• _Task_:
Using the comments about Citi and AA points, give a brief answer to each of these.
(a) Which card would one commenter be moved toward getting if Citi becomes transferable to AA?
(b) At least how many surveys does the comment that mentions United refer to?
(c) According to the last comment, where is the big influx of Alaska miles coming from?

[[ Source extract open ]]

I really hope Citi makes AA a transfer partner. I have a lot of Citi points ready to deploy 🙂

Greg

If Citi becomes transferable to AA, that will move the needle into me getting a Strata Premier. Would be ideal.

Bob

I made a comment on DOC that got quickly poo pooed when I mentioned it would be great if Citi TY points become transferable to AA. Another commenter replied to my post and said if that were to happen, AA points would go the way of UA and DL points. In other words, the value of AA points would drop significantly. Thoughts?

Nitpicker

I agree. The law of supply and demand is not optional. If existing TYP suddenly become available as AA miles, prices will increase.

I’ve also heard United say they want their credit card to increase flying on their airline, not just earn the huge sums they get from selling miles. The same is also reflected in at least 2 surveys I received. I had also read United complain about Ultimate Rewards competing with their card. If AA went the same route with Citi, maybe they’d start to have the same complaints. Who knows?

Last edited 1 month ago by Nitpicker
Andrew

I think it would be inevitable that AA point value drops some if more points become available. At some point this big influx of Alaska miles from AMEX will do the same in their program.

[[ Source extract closed ]]
[[ Given material open ]]

First-principles data

Within r2SCAN ΔSCF on r2SCAN+rVV10 geometries, a surface Ru atom (bonded to 2 H and 9 Ru, and to 2 C of the adsorbate; 0.2 Å above the adsorbate-free surface's top heavy atom) beside reacted C2H2 (turned into C2H3 (with H from the slab, on Ru)) on ruthenium (0001) bearing a complete H adlayer in the fcc positions (areal coverage of 0.99 per square nanometer) (remark: other products may be lower) is found to have a Ru 3d5/2 core-level binding energy relative to EF (calibrated against one experimental peak) of 279.99 eV, a Ru 3d5/2 BE shift from the substrate signal of -0.01 eV, a Ru 3d5/2 CLS in the initial-state approximation, relative to the substrate peak of -0.03 eV and a final-state relaxation term in BE(Ru 3d5/2) − BE(substrate Ru 3d5/2) of 0.02 eV. A surface Ru atom (bonded to 6 Al and 4 Ru, and to Ga of the adsorbate; level with the adsorbate-free surface's top heavy atom) beside reacted GaCl3 (split into ClGa (on Ru) and 2 × Cl (on Al and Ru)) on clean RuAl(110) (areal coverage of 1.00 per square nanometer) was studied in r2SCAN ΔSCF on r2SCAN+rVV10 geometries (remark: its lab check passed, but had no case like this; its calibration, in a metal, may not carry over; other products may be lower), where its Ru 3d5/2 core-level binding energy relative to EF (calibrated against one experimental peak) equals 278.67 eV.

[[ Given material closed ]]

• _Solution for this exercise_:
(a) A Strata Premier.
(b) At least 2.
(c) AMEX.